__Exercise text__
Buttermilk and Greek Yogurt Multigrain SD with Seeds and Sprouts

After seeing Ian’s post using buttermilk and Greek yogurt I just couldn’t resist taking one of our normal multigrain breads and having a go at it to see what the taste difference would result.  Plus Lucy is always one to try new and interesting things in bread so that she can DaPumperize them later.

 

We had made a huge batch of Greek yogurt earlier in the week and was just going to go with that as an add it but noticed the buttermilk was still unopened even if 3 months out of date.  My reasoning was that since buttermilk is sour already, how much more sour would it be and if baking it to 205 F on the inside what could live through that?  The buttermilk smelled fine but was much thicker than usual. 

 

We used 10 g each of our WW and rye starters to build the levain.  One hour after the 3rd feeding we refrigerated it for 48 hours to bring out the sour.  When we removed the levain from the fridge so it could finish its doubling in volume we started the autolyse of everything else, including the ground flax and sesame seeds, except the sprouts, pumpkin seeds and aromatic bread spices consisting of caraway, fennel, anise and coriander.

  

This week we ran out of everything so had to make a batch of Toadies and some barley and rye sprouts to make red and white malts out of later today after their 5 days of sprouting.  We pinched off 50 g of these wet sprouts for this bread yesterday.

__What is needed__
Use the text on the multigrain bread to answer these:
(a) How far out of date was the buttermilk?
(b) How many grams of each starter went into the levain?
(c) For how long was the levain refrigerated?

__Excerpted data__

Calculated results with some random noise added

According to approximate HSE06, interstitial H in monoclinic ZrO2 has a ε(+1/-1) above the valence band maximum of 3.91 eV.
According to approximate HSE06, the N_O substitutional defect with one Y atom in place of a host Ti atom as its nearest neighbour in anatase TiO2 (remark: N_O–Y_Ti(+4) has rearranged away from the named sites; N_O–Y_Ti(+4) may not be converged; the host may rearrange around N_O–Y_Ti(+4)) has a ε(+4/+1) − E_V of 2.08 eV.
At the approximate HSE06 level, the Ge_Si-Pt_Si complex in silicon shows a E(+1/0) − E_VBM of 0.65 eV.
At the approximate HSE06 level, the Mg-on-B substitution with one C atom in place of a host N atom as its nearest neighbour in c-BN shows a thermodynamic charge transition level (0/-1) from the valence band of 1.79 eV.
According to approximate HSE06, a nearest-neighbor pair of a missing W atom and Re replacing a W atom in bulk 2H-WSe2 has a E(-1/-2) − E_VBM of 1.13 eV.
According to approximate HSE06, one N atom in place of a host P atom with the P_In substitutional defect as its nearest neighbour in zinc-blende InP has an energy of the +2/0 transition above the valence band top of 0.78 eV.
According to approximate HSE06, substitutional Ge on the Al site adjacent to Mg on the Al sublattice in α-Al2O3 (space group R-3c) (remark: some electrons of Ge_Al–Mg_Al(-3) may be the host's own; some electrons of Ge_Al–Mg_Al(-4) may be the host's own) has a position of the -3/-4 level above the VBM of 7.48 eV.
At the approximate HSE06 level, one Mo atom in place of a host W atom directly beside one H atom in an interstitial position in 2H-WS2 shows a 0/-1 ionization level above the VBM of 0.9 eV.
According to approximate HSE06, O on N's site next to S on N's site in wurtzite GaN has a thermodynamic charge transition level (+2/0) from the valence band of 3.41 eV.
According to approximate HSE06, the C-on-O substitution as a nearest neighbour of a single F interstitial in α-quartz SiO2 (remark: C_O–F_i can rearrange into a lower defect) has a 0/-1 thermodynamic level (from VBM) of 5.63 eV.
At the approximate HSE06 level, Si on Ge's site next to Y on Ge's site in quartz-type GeO2 (remark: Si_Ge–Y_Ge can rearrange into a lower defect; the host may rearrange around Si_Ge–Y_Ge(+1)) shows a transition level above valence band (+1/0) of 0.8 eV.
According to approximate HSE06, F on O's site next to N on O's site in rhombohedral LaAlO3 (space group R-3c) (remark: the host may rearrange around F_O–N_O(+3); the host may rearrange around F_O–N_O(+2)) has a +3/+2 ionization level above the VBM of 1.6 eV.
At the approximate HSE06 level, a complex of Y on the Zr site and an O vacancy in Hf0.5Zr0.5O2 in hafnia's polar orthorhombic form, with Hf and Zr in alternate (001) planes shows a ε(0/-1) referenced to the valence band edge of 4.2 eV.
According to approximate HSE06, a complex of Al replacing a Hf atom and a Si atom occupying a Hf site in baddeleyite-type HfO2 (remark: the host may rearrange around Al_Hf–Si_Hf(+1)) has a transition level above valence band (+1/0) of 0.36 eV.
At the approximate HSE06 level, the first-neighbour pair formed by Ge occupying one Si site and the Mg-on-Si substitution in 4H-SiC shows a 0/-1 charge-state transition energy above the VBM of 0.83 eV.
At the approximate HSE06 level, Zr on Ga's site next to a vacancy of O in beta-Ga2O3 (space group C2/m) (remark: at or just beyond a band edge in HSE06) shows a 0/-1 level, VBM-referenced of 4.82 eV.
Surrogate-model predictions

F-43m CuBr(110) on Cmc21 Ge2ON2(110)
functional: ML-estimated r²SCAN+rVV10
W_sep: 0.79 J m-2

Pa-3 PdSb2(111) on P63/mmc Hf2S(0001)
functional: ML-estimated r²SCAN+rVV10
W_sep: 3.44 J m-2

cubic PbTiO3 (100) with an orthorhombic SiS2 (010) overlayer
functional: ML-estimated r²SCAN+rVV10
W_sep: 0.51 J m-2

I4/mcm W5Si3(110) on P-6m2 MoP(10-10)
functional: ML-estimated r²SCAN+rVV10
W_sep: 3.38 J m-2

tetragonal Nb5Te4 (100) with a cubic Sr3SnO (110) overlayer
functional: ML-estimated r²SCAN+rVV10
W_sep: 0.49 J m-2

Fd-3m YNi2(100) on Fd-3m Bi2Ru2O7(100)
functional: ML-estimated r²SCAN+rVV10
W_sep: 5 J m-2

cubic BAs (110) with an orthorhombic Ca3AsN (100) overlayer
functional: ML-estimated r²SCAN+rVV10
W_sep: 0.74 J m-2

orthorhombic RuSb2 (010) with a tetragonal YSi2 (103) overlayer
functional: ML-estimated r²SCAN+rVV10
remark: this method failed a lab check: work of separation
W_sep: 1.42 J m-2

orthorhombic FeSe2 (001) with a tetragonal Ta2Ni (211) overlayer
functional: ML-estimated r²SCAN+rVV10
remark: this method failed a lab check: work of separation
W_sep: 3.79 J m-2

Pnnm FeAs2(010) on Fm-3m K2Te(111)
functional: ML-estimated r²SCAN+rVV10
W_sep: 0.33 J m-2

Pbcn FeAl3Si2(100) on I41md TaP(101)
functional: ML-estimated r²SCAN+rVV10
W_sep: 2.7 J m-2

tetragonal BaMoO4 (001) with a cubic CsH (100) overlayer
functional: ML-estimated r²SCAN+rVV10
W_sep: 0.34 J m-2

rhombohedral B6As (0001) with a cubic LuMg (111) overlayer
functional: ML-estimated r²SCAN+rVV10
remark: this method failed a lab check: work of separation
W_sep: 3.43 J m-2

C2/m Y2Si2O7(110) on P21/c HfO2(111)
functional: ML-estimated r²SCAN+rVV10
W_sep: 1.57 J m-2

Ru (0001) bonded to RuB2 (110)
functional: ML-estimated r²SCAN+rVV10
remark: this method has passed no lab check, and failed one on pairs that react
W_sep: 4.58 J m-2

hexagonal K3Sb (10-10) with a cubic Tl2PtCl6 (111) overlayer
functional: ML-estimated r²SCAN+rVV10
W_sep: 0.62 J m-2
Surrogate-model predictions

* Ca(001) on Si-ended W5Si3(110) (W5Si3 structure): ML-estimated r²SCAN+rVV10 (remark: this method has passed no lab check, and failed one on pairs that react) separation work 2.2 J m-2
* BiOF(001)/SrZnF₄(101) stack: ML-estimated r²SCAN+rVV10 ideal work of separation (W_sep) 0.68 J m-2
* Fm-3m Co2MnSn(111) on R-3 YI3(0001): ML-estimated r²SCAN+rVV10 (remark: this method failed a lab check: work of separation) ideal work of separation (W_sep) 0.74 J m-2
* Cmcm HfGe2(010) on P-62m TaN(10-11): ML-estimated r²SCAN+rVV10 ideal work of separation (W_sep) 3.06 J m-2
* PdGe(011)/Nb₂C(011) stack: ML-estimated r²SCAN+rVV10 ideal work of separation (W_sep) 2.65 J m-2
* Nb(110)/TmMg(100) stack: ML-estimated r²SCAN+rVV10 ideal work of separation (W_sep) 2.88 J m-2
* P4132 Ta3Al2C(100) on Pm-3n Nb3Ge(100): ML-estimated r²SCAN+rVV10 ideal work of separation (W_sep) 4.79 J m-2
* MgAu(111)/AlAs(110) stack: ML-estimated r²SCAN+rVV10 (remark: this method failed a lab check: work of separation) ideal work of separation (W_sep) 1.22 J m-2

Approximate values: calculated results with some random noise added.

As for interfacial N-site As in the In0.25Ga0.75N/GaN(0001) heterostructure (sheet concentration of 0.71×10¹⁴ atoms/cm²), the dopant energy at the interface relative to that in bulk In0.25Ga0.75N with approximate r2SCAN comes out at about -0.05 eV.
Using approximate r2SCAN, we find that the dopant energy at the interface relative to that in bulk In0.5Al0.5P for interfacial P-site Te in the In0.5Al0.5P/In0.5Ga0.5P(001) heterostructure (sheet concentration of 0.78×10¹⁴ atoms/cm²) is about -0.09 eV.
Q: What is the approximate r2SCAN dopant energy at the interface relative to that in bulk Al0.25Ga0.75N for Mg in place of Al or Ga at the interface of Al0.25Ga0.75N on GaN(0001) (2.85×10¹⁴ per cm²)? A: -0.07 eV.
Going by approximate HSE06, the segregation energy from bulk Si for tin occupying germanium or silicon sites at the interface of silicon grown on (001)-oriented Si0.75Ge0.25 (sheet concentration of 1.66×10¹⁴ atoms/cm²) (remark: the alloy is an ordered stand-in) should be about 0.0 eV.
The table lists the approximate r2SCAN dopant energy at the interface relative to that in bulk GaN for B in place of Ga or In at the interface of In0.25Ga0.75N on GaN(0001) (0.71×10¹⁴ per cm²) as about -0.34 eV.
Based on approximate r2SCAN, the dopant energy at the interface relative to that in bulk Si0.75Ge0.25 for Tl incorporated on Ge or Si sites at the boundary between the Si0.75Ge0.25 layer and the underlying Si(110) (sheet concentration of 0.6×10¹⁴ atoms/cm²) (remark: the alloy is an ordered stand-in) is estimated at about -0.02 eV.
The entry for B in place of Ga or In at the interface of In0.25Ga0.75N on GaN(0001) (0.71×10¹⁴ per cm²) records the approximate r2SCAN dopant energy at the interface relative to that in bulk In0.25Ga0.75N as 0.11 eV.
In the approximate r2SCAN description of H_i at the Si0.5Ge0.5/Si(111) heterointerface (sheet concentration of 1.95×10¹⁴ atoms/cm²) (remark: the alloy is an ordered stand-in), the segregation energy from bulk Si is 0.0 eV.
For H_i at the Si0.75Ge0.25/Si(001) heterointerface (sheet concentration of 1.69×10¹⁴ atoms/cm²) (remark: the alloy is an ordered stand-in), we find the approximate HSE06 segregation energy from bulk Si to be about -0.05 eV.
Using approximate r2SCAN, we find that the segregation energy from bulk Si for Cu_i at the Si0.5Ge0.5/Si(001) heterointerface (sheet concentration of 1.69×10¹⁴ atoms/cm²) (remark: another sort of site lies lower; the alloy is an ordered stand-in) is about 0.05 eV.
With exchange and correlation described by approximate HSE06, the dopant energy at the interface relative to that in bulk Si0.25Ge0.75 for Mg_Ge or Mg_Si at the Ge/Si0.25Ge0.75(001) heterointerface (sheet concentration of 1.59×10¹⁴ atoms/cm²) (remark: the alloy is an ordered stand-in) is about -0.22 eV.
The value we adopt for the approximate r2SCAN dopant energy at the interface relative to that in bulk InP of substitutional N on the As or P site at the In0.5Al0.5As/InP(001) heterointerface (sheet concentration of 1.43×10¹⁴ atoms/cm²) is -0.27 eV.
With approximate r2SCAN, the dopant energy at the interface relative to that in bulk GaAs for substitutional Ge on the Ga or In site at the In0.25Ga0.75As/GaAs(001) heterointerface (sheet concentration of 1.56×10¹⁴ atoms/cm²) is -0.02 eV.
System: Na in an interfacial interstitial site of the Ge-on-Si(001) heterostructure (sheet concentration of 1.69×10¹⁴ atoms/cm²); functional: approximate HSE06; segregation energy from bulk Si: about -0.3 eV.
The approximate r2SCAN number for the segregation energy from bulk Si of S in place of Ge or Si at the interface of Si0.5Ge0.5 on Si(111) (1.95×10¹⁴ per cm²) (remark: the alloy is an ordered stand-in) is -0.07 eV.
Note on P in place of N at the interface of In0.25Ga0.75N on GaN(0001) (2.85×10¹⁴ per cm²): dopant energy at the interface relative to that in bulk GaN with approximate HSE06 is -0.41 eV.

Approximate values: calculated results with some random noise added.

Note on the (Mg(Hf)–C(O)) defect complex in monoclinic HfO2 (P21/c) (remark: the host may rearrange around C_O–Mg_Hf(+4); C_O–Mg_Hf(+4) may not be converged): (4+/2+) transition level above the valence band with approximate PBE0 is 2.93 eV.
The approximate HSE value of the (3+/2+) triple donor level below the conduction band for the (Ge(Y)–Al(Y)) defect complex in cubic Y2O3 (remark: the host may rearrange around Al_Y–Ge_Y(+3)) is about 5.1 eV.
Density functional theory with approximate r²SCAN with HSE06 band edges puts the Φ_Bn for Al on 3C-SiC(001) (remark: this method failed its lab check) at about 0.90 eV.
Approximate HSE predicts the (0/2−) transition level above the valence band for the (O(N)–C(N)) defect complex in wurtzite AlN (P63mc) to be about 5.97 eV.
Estimated activation energy of diffusion for vacancy-mediated Mo diffusion on the Ni sublattice in fcc Ni (Fm-3m) (approximate r²SCAN): about 3.1 eV.
Based on approximate r²SCAN, the ΔE_m for 3D migration for Mn migration by the interstitial mechanism in SiC (F-43m, 3C, charge +2, unpaired electrons: 5) is estimated at about 2.5 eV.
With approximate r²SCAN, the metastable (+/0) donor level above the valence band for the (P(Si)–F(O)) defect complex in tetragonal HfSiO4 (I41/amd) is 2.3 eV.
System: osmium in gold at 900 K; functional: approximate r²SCAN; grain boundary segregation free energy: about -0.22 eV.
For H migration by the interstitial mechanism in Si3N4 (P63/m, β-phase, charge +1), the approximate r²SCAN energy barrier for migration along [0 0 1] is about 1.31 eV.
The approximate HSE data give the metastable (0/−) acceptor level below the conduction band for the (V(As)–Se(As)) defect complex in zinc-blende GaAs (F-43m) (remark: the host may rearrange around Se_As–v_As(0); Se_As–v_As can rearrange into a lower defect) as about 0.32 eV.
The approximate PBE0 result for the pairing energy (energy cost of separating the pair) for F(O)⁺ + Si(Hf)⁰ -> (F(O)-Si(Hf))⁺ of F on O's site next to Si on Hf's site in monoclinic HfO2 (P21/c) is 0.20 eV.
Here the lowest energy found relative to the nearest-neighbour configuration for defects 4.49 Å apart in charge state +2 for F on O's site next to Hf on Y's site in cubic Y2O3 (Ia-3) is given by approximate r²SCAN as about -0.33 eV.
Approximate r²SCAN puts the unrelaxed W_ad for crystalline Ru3Nb on amorphous ZrO2 with 4.5 O/nm² between them (remark: a learned potential made the glass) at 3.04 J/m^2.
If you need the conduction-band edge of InAs above that of In0.5Ga0.5As0.1875Sb0.8125 for the In0.5Ga0.5As0.1875Sb0.8125/InAs heterojunction (substrate: InAs(001)), approximate HSE06 with spin–orbit coupling gives about -0.56 eV.
For crystalline MoTaN2 on amorphous ZrO2 with 7 O/nm² between them (remark: a learned potential made the glass), the approximate r²SCAN unrelaxed W_ad is about 4.18 J/m^2.
Estimates for ideal, clean interfaces

compound; method; work of separation [J/m²]
C2/m Nb6C5(021) on Fd-3m ZrMo2(111); estimated r²SCAN+rVV10; 4.87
Surrogate-model predictions

compound & space group & system & theory & remark & result \\
\hline
monoclinic HfO2 & P21/c & nearest-neighbour configuration of the W_Hf substitutional defect and Ti substituting for Hf & surrogate HSE06 & - & binding energy of the neutral pair 0.12 eV \\
4H-SiC & - & single Mg atom replacing Si next to one Cu atom in an interstitial position & ML-HSE06 & - & binding energy of the 0 complex 1.32 eV \\
alpha-Al2O3 & R-3c & substitutional Zn on the Al sublattice paired with a N interstitial & ML-HSE06 & shallow levels aren't counted & energy of the 0/-1 transition above the valence band top 3.39 eV \\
Estimates for ideal, clean interfaces

{"compound": "film of NbAs₂ (201̄) on Nd₂O₃ (0001)", "method": "ML-estimated r2SCAN+rVV10", "remark": "this method failed a lab check: work of separation", "work of separation per unit area [J/m^2]": 1.1}
{"compound": "film of Hf (101̄1) on ZrIr₃ (100)", "method": "ML-estimated r2SCAN+rVV10", "work of separation per unit area [J/m^2]": 6.62}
README: all listed values are machine-learned estimates of what the stated method would give and should not be cited as calculations or measurements. Some random noise has been added.

The surrogate r2SCAN functional places the bulk-to-interface segregation energy for the Ag interstitial where amorphous Hf0.6Mg0.4O1.6 meets Si(001) (remark: an idealized interface; a learned potential made the glass) at -1.2 eV.
Method: surrogate r2SCAN; property: interfacial segregation energy; structure: the ScSi/Si(111) heterointerface hosting a single Ge atom replacing Si (remark: an idealized interface); value: -0.2 eV.
As for the Au interstitial at an interface site in the NiGe (MnP type)/Si(110) stack (remark: an idealized interface), the segregation energy (best interface site versus semiconductor bulk, negative values favour pile-up) with surrogate r2SCAN comes out at about -2.2 eV.
In the surrogate r2SCAN description of interstitial Au at the interface of Ge(001) with an overlayer of Er5Si3 (remark: an idealized interface), the minimum segregation energy (interface minus semiconductor interior, at the most favourable site) is -3.25 eV.
Turning to the Mn_i defect at the SiGe3(001) face beneath a layer of amorphous ZrO1.71N0.19 (remark: an idealized interface; a learned potential made the glass), the surrogate r2SCAN solute segregation energy (energy with the dopant at its preferred interface site less that with it in the semiconductor) amounts to about -1.31 eV.
The surrogate r2SCAN result for the segregation energy (minimum dopant energy over interface sites minus its energy within the semiconductor) of one Ru atom in an interstitial position placed at the LaRh2-on-SiGe(001) interface (remark: an idealized interface) is -2.7 eV.
The entry for interstitial Ru at the interface that Si(001) forms with Er5Si3 (remark: an idealized interface) records the surrogate r2SCAN segregation energy per atom (most stable interface position minus a position inside the semiconductor) as about -2.74 eV.
We report the surrogate r2SCAN interfacial segregation energy for P on a host lattice site at the Si(001) face beneath a layer of NbCrN (relaxed from COD 1528599) (remark: an idealized interface) as about -1.1 eV.
According to surrogate r2SCAN, the interfacial dopant segregation energy for an interface between TiAl and SiGe(110) containing Sb at a site normally held by Si (remark: an idealized interface) equals -1.4 eV.
In the case of an interstitial O atom at an interface site in the Al/Si(110) stack (remark: an idealized interface), the minimum segregation energy (interface minus semiconductor interior, at the most favourable site) from surrogate r2SCAN is about -0.93 eV.
For the best-site segregation energy (interface minus semiconductor interior) for the Na interstitial at the buried interface of VIr3 (relaxed from COD 1538096)-covered Si(111) (remark: an idealized interface), the surrogate r2SCAN value is -2.2 eV.
Note that the surrogate r2SCAN segregation energy (dopant energy at the best interface site minus that inside the semiconductor) for Ni2Ge (Co2Si type) on Ge(001) with C occupying one Ge site at the interface (remark: an idealized interface) is about -1.3 eV.
For the Zr_i defect in the interfacial region of ZrRh3 (relaxed from COD 1539035)/Si(001) (remark: an idealized interface), the surrogate r2SCAN dopant segregation energy (best interface site relative to the semiconductor interior, negative if the interface is preferred) is -2.9 eV.

Surrogate-model predictions

ML-estimated r2SCAN+rVV10 gives a film of tetragonal FePt(100) on trigonal Si₃N₄(10-10) (remark: this method failed a lab check: work of separation) a work of separation of 2.7 J/m2.
ML-estimated r2SCAN+rVV10 predicts that a film of C40 TaGe₂(10-11) on hexagonal WN(0001) has a work of separation of 4.4 J/m2.
ML-estimated r2SCAN+rVV10 predicts that a film of orthorhombic Cu₂SnTe₃(010) on cubic ScNiBi(110) (remark: this method failed a lab check: work of separation) has a work of separation of 1.8 J/m2.
ML-estimated r2SCAN+rVV10 gives a film of orthorhombic Ru₅Si₃(010) on fcc Pd(100) a work of separation of 4.1 J/m2.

Surrogate-model predictions

formula; theory; remark; W_sep [J m⁻²]
Al(110) with a cubic TaN(100) overlayer; ML-predicted r2SCAN+rVV10; -; 1.6
Cs₂SnCl₆(110) with a Lu₂Ti₂O₇(110) overlayer; ML-predicted r2SCAN+rVV10; -; 0.47
Ag₂BaSnSe₄(001) with a ThN(100) overlayer; ML-predicted r2SCAN+rVV10; this method failed a lab check: work of separation; 1.59
ThS₂(100) with a Cr₃Si(100) overlayer; ML-predicted r2SCAN+rVV10; this method failed a lab check: work of separation; 2.29
I4/mmm In(101) on R-3m NaInS2(10-14); ML-predicted r2SCAN+rVV10; this method failed a lab check: work of separation; 0.51
La(111)/YB₆(111) stack; ML-predicted r2SCAN+rVV10; this method has passed no lab check, and failed one on pairs that react; 2.06
Pm-3m BaMoO3(111) on P4/nmm PbClF(001); ML-predicted r2SCAN+rVV10; this method failed a lab check: work of separation; 1.14
P4/mbm V3B2(201) on I4/mmm Pt2Si(100); ML-predicted r2SCAN+rVV10; -; 4.24
GaO₂H(100) with a HfW₂(110) overlayer; ML-predicted r2SCAN+rVV10; this method failed a lab check: work of separation; 2.47
Pm-3m RbAu(110) on Fm-3m K2Te(110); ML-predicted r2SCAN+rVV10; -; 0.5
P-43m Cu3NbS4(100) on Fd-3m Ca2Ta2O7(100); ML-predicted r2SCAN+rVV10; -; 1.01
Nb₃B₂(100) with a TiSi₂(010) (Cmcm) overlayer; ML-predicted r2SCAN+rVV10; -; 4.17
In(101)/HfSi₂(101) stack; ML-predicted r2SCAN+rVV10; this method has passed no lab check, and failed one on pairs that react; 1.47
KLaO₂(101̄4) with a Pt₂Si(101) overlayer; ML-predicted r2SCAN+rVV10; this method failed a lab check: work of separation; 1.04
β-Co(111) with a SrSn(111) overlayer; ML-predicted r2SCAN+rVV10; -; 2.13
MgGeP₂(100) with a Si(110) overlayer; ML-predicted r2SCAN+rVV10; -; 1.73
Fm-3m Li2S(110) on Fm-3m SrF2(110); ML-predicted r2SCAN+rVV10; -; 0.89
Pm-3m TmMg(100) on Fm-3m Cu(111); ML-predicted r2SCAN+rVV10; -; 2.93
AlGaAs₂(100) [zincblende (110)] with a Bi₂Al₄O₉(010) overlayer; ML-predicted r2SCAN+rVV10; -; 0.81
Pbam Y4C5(010) on Im-3m V(110); ML-predicted r2SCAN+rVV10; -; 4.24
V(110) with a V₂GaC(101̄0) overlayer; ML-predicted r2SCAN+rVV10; -; 3.99
SrAg₅(0001) with a Ta₄AlC₃(0001) overlayer; ML-predicted r2SCAN+rVV10; -; 2.93
BeO₂H₂(001) with a Mg₂Sn(110) overlayer; ML-predicted r2SCAN+rVV10; -; 0.83
TiS₃(001) with a cubic C(110) overlayer; ML-predicted r2SCAN+rVV10; -; 1.18
R-3m MoB2(10-11) on Im-3m W(110); ML-predicted r2SCAN+rVV10; -; 6.5
ThRh₃(111) with a SrSn(010) overlayer; ML-predicted r2SCAN+rVV10; -; 1.79
β-Co(100) with a Pd₄Se(100) overlayer; ML-predicted r2SCAN+rVV10; -; 3.58
Zr(0001) with a MgPd(111) overlayer; ML-predicted r2SCAN+rVV10; -; 3.35
Mg₃Sb₂(0001) with a hexagonal CdS(0001)B overlayer; ML-predicted r2SCAN+rVV10; -; 1.16
TiO₂(101) (P4₂/mnm) with a Ti₃Al(101̄0) overlayer; ML-predicted r2SCAN+rVV10; this method failed a lab check: work of separation; 3.45
RuIn₃(101) with a SrF₂(110) overlayer; ML-predicted r2SCAN+rVV10; -; 0.59
PdF₄(110) with a ZnSe(110) overlayer; ML-predicted r2SCAN+rVV10; -; 1.6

__Solution to the exercise__
(a) 3 months
(b) 10 g
(c) 48 hours